Delve into the creative arts in Nicaragua and Cuba and examine how people in both countries have used the arts to promote social transformations. In Nicaragua, where this immersive high school summer abroad program is based, experience daily life and culture from several different perspectives. Live with a host family in the working-class Máximo Jérez neighborhood of Managua, where supporters of the Sandinista Revolution lived during the 1980s. Witness how Nicaraguans today are using the arts for economic sustainability and to express their aspirations for the future. Participate in workshops and visit artists’ studios and communities as you learn about art, poetry, and music as mediums for social change.

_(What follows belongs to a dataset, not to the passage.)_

Computed values

When the reaction Pt(CH₂CHCH₂)₂(g) + 1/3 Si₃H₈(g) → PtSi(s) + 2 CH₃CHCH₂(g) + 1/3 H₂(g) is calculated with ωB97M-V with measured sublimation enthalpies and rev-vdW-DF2's formation energy of the solid (remark: this method missed its lab check), the ΔH(298 K) of reaction is -3.88 eV. We ran r²SCAN on P in place of Ru at the RuAl(110) / TaN(0001) (WC-type, Ta-terminated) coincidence interface (solute replacing Ru, d = 3.4 Å from the interface plane, solute density 1/1.51 nm⁻², coincidence cell 6:10, twist 24.7°, ε(TaN) = 1.6%, -0.5%) (remark: not checked against measurements; an idealized interface, with no sites tried inside the TaN; a lower, rearranged form isn't counted) and found that its solute segregation energy, referenced to a substitutional site in bulk RuAl (negative values favour segregation) is -0.29 eV. When an ordered monolayer of the phosphonic acid C12H27O3P (R-PO(OH)2 → RPO3H* + H*, R = dodecyl, H* on a surface anion) on bare wurtzite ZnO(10-10) (3.98 molecules/nm², 2 per cell) is calculated with rev-vdW-DF2 (remark: a proton has passed between the heads, so the equation gives their average form), the no. of gauche bonds in tails is 0 per cell, the mean count of surface attachment bonds is 1.5 per molecule and the average adsorbate–substrate bond length d(O–Zn) is 1.94 Å. When nickel-doped ZrO₂ in the polar Pca2_1 phase, Ni on 3.12% of cation sites with compensating V_O on 1.56% of O sites (fully relaxed, single Zr₃₁NiO₆₃ SQS) is calculated with r2SCAN+rVV10 (remark: not checked against measurements), the Hill-averaged bulk modulus is 204 GPa and the arithmetic mean of the Voigt and Reuss shear moduli is 102 GPa. We ran r2SCAN with a full core hole on an O atom (neighbours In at 2.13 Å (which has 5 O), In at 2.24 Å (5 O), In at 2.29 Å (5 O), In at 2.52 Å (6 O); 2.71 Å from the defect) at an O vacancy (charge +2; the missing O was bonded to 3 In; nearest metals In at 2.2 Å, In at 2.4 Å, In at 2.6 Å, In at 3.2 Å and In at 3.6 Å) in In₂O₃ (amorphous) (remark: such values missed their lab check; a learned potential made the glass) and found that its O K-edge XAS onset shift vs. the same atom in the defect-free structure is 0.13 eV and its O K-edge XAS spectral centroid relative to that of the same atom in the absence of the defect is 0.14 eV. When wurtzite Al₀.₆₇Sc₀.₃₃N containing 16.7 at.% lutetium relative to total cations (fully relaxed, single Al₂₄Sc₁₆Lu₈N₄₈ SQS) is calculated with HSE (remark: this method missed its lab check), the calculated energy gap (counting any defect levels) is 4.1 eV. When Cl in an interstitial position in rutile stannic oxide (at the lowest point of the migration energy curve) is calculated with HSE (remark: a rival form or path lies close; not checked against measurements), the lowest principal value of the defect elastic dipole, q = +1, Fermi energy at the valence-band maximum (expansion positive) is 10.8 eV, the intermediate principal value of the elastic dipole tensor (positive = expansive) for charge state +1, Fermi level at the VBM is 25.4 eV and the largest principal value of the elastic dipole tensor in charge state +1 with the Fermi level at the VBM (positive for lattice expansion) is 33.6 eV. We ran ωB97X-D3(BJ) on gaseous IrH(hfac)(NH2)(CO) (hfac: hexafluoroacetylacetonate) (remark: a species has a lower, rearranged form) and found that its dipole moment μ is 1.32 D. When the reaction Ti(N(CH3)2)2(Cp)* → Ti(N(CH3)2)2* + (Cp)* on Al-terminated γ-TiAl(110) is calculated with harmonic transition-state theory on r2SCAN+rVV10//rev-vdW-DF2 (remark: the same calculation in rev-vdW-DF2 missed its lab check on barriers; the saddle has no imaginary mode on a rigid slab; DFT didn't follow the whole path; the slab's lower magnetic state isn't used), the log10 k_fwd (s⁻¹) at 200 °C is -0.9, the log10 k_fwd (s⁻¹) at 300 °C is 1.9 and the log10 k_fwd (s⁻¹) at 400 °C is 3.8. When scission of surface-bound Al(CH₃)₂F into surface-bound Al(CH₃)F and CH₃ on Mo(111) is calculated with rev-vdW-DF2 (remark: this method missed its lab check; the saddle has no imaginary mode on a rigid slab), the activation energy (E_a) relative to the adsorbed reactant state is 0.49 eV and the transition-state energy relative to the gas-phase reactant is -2.54 eV. When the reaction CH3CH2CH2CH2* → CH3CH2CH2CH* + H* on Al/Ni-terminated NiAl(110) is calculated with r2SCAN+rVV10//rev-vdW-DF2 (remark: not checked against measurements), the energy change of the surface reaction, each species adsorbed on its own is 0.18 eV. When Cu at the Ta position in tantalum disilicide [P6₂22, #180] (rich limits from the elemental reference phases or the onset of spontaneous vacancy formation, neglecting secondary compound phases) is calculated with optB86b-vdW on r2SCAN geometries (remark: not checked against measurements), the dissolution energy of Cu from bulk Cu (Ta-rich) is 3.06 eV and the dissolution energy of Cu from bulk Cu (Si-rich) is 1.70 eV.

Stay in the coffee-producing rural community of San Ramón, in the mountains outside of Matagalpa. While there, experience a second homestay, with a campesino family, and witness the campo-city differences in Nicaragua. Visit a coffee cooperative, and hike through the lush vegetation of this cloud-covered area. Create “socio-dramas” with members of a community organization, make jewelry with seeds, take a poetry workshop, and learn how to prepare multiple dishes incorporating exotic fruits from Nicaragua.
Your journey continues as you travel with your group to Cuba. Learn about Cuba’s significance in Latin American history and the multiple connections between Cuba and Nicaragua. Spend a comparative week in the city of Havana exploring the arts in a different social and cultural context. Visit associations of young artists and African-Cuban community-based arts centers. Participate in a community workshop transformation project (Talleres de Transformación), and dialog with Cubans about their aspirations. Learn about Ernest Hemingway’s life in Cuba at his home in Cojímar and visit other historical sites in Old Havana.
Orientation: Managua, 3 days
Homestay: Managua,* 10 days; San Ramon, Matagalpa,* 7 days
Other Accommodations: Hotels
* Homestay locations can vary.
Orientation in Managua
During the orientation period, you and your group will stay in a centrally located hotel.
Urban Homestay in Colonia Máximo Jerez, Managua
During this period, you will stay in the home of a family.
Thematic Focus in Solentiname Artist Community
During this period, you and your group will stay in guest houses.
Excursion to Cuba
During this period, you and your group will stay in an educational institute.
Celebration of Nicaraguan Independence Day in Managua
During this period, you and your group will stay in a centrally located hotel.
During this period, you will stay in the home of a family. Sample community: San Ramon, Matagalpa
Program Reflection and Wrap-up in Managua
During the reflection period, you and your group will stay at a nearby hotel.
Please note: This itinerary is only a sample and is subject to change. Because of factors such as group size and availability of in-country offerings such as festivals, your experience — including sites visited and the number of days spent in each location — may differ somewhat from the one presented above.
These are leader bios from summer 2014.
Andrea Kraybill graduated from Goshen College in 2011 with a BA in art. From 2011 to 2013 she was a full-time volunteer at a community cultural center in Managua, Nicaragua, where she taught English as a Second Language (ESL) and served as a painting facilitator for children and youth in a violence-prevention program. Before leading the Experiment’s inaugural Nicaragua and Cuba program, she returned to her hometown to teach art and ESL in the local elementary schools.
Born in Virginia, Andrea spent six years of her childhood in London, England, later moving to Elkhart, Indiana. After high school, she volunteered for eight months in a rural community in southern Argentina. During college, Andrea spent summers volunteering in the US and London, and studied for a semester in Egypt. Andrea is an artist and a salsa dancer, and flourishes in places where there's an abundant supply of tropical fruits. She is currently pursuing a graduate degree in theology and art, in the multicultural hub of Los Angeles, California.
Born and raised in La Ceiba, Honduras, Gerson currently teaches tap dance in New York City. He graduated in 2013 with a BA in history and Spanish from Wake Forest University, where he served as a mentor for underprivileged high school students, ultimately inspiring these students to attend competitive universities across the United States. Gerson was awarded a research grant in Brazil to study the influences Brazilian art forms have on tap dance, and he has performed off Broadway at the Thalia Spanish Theater in New York City. In sharing his passion for the craft of tap dance, Gerson founded “Setting the Groove” Tap Dance Club at Wake Forest University.
Gerson returned to The Experiment in summer 2014 after leading the 2013 Spain community service program — the same program he went on as an Experimenter in 2009. In addition to his multiple stays in Spain, he has also visited Portugal, the UK, and France. Besides his passion for dancing, mentoring, and traveling, he enjoys hiking, cooking, and sharing his sense of humor.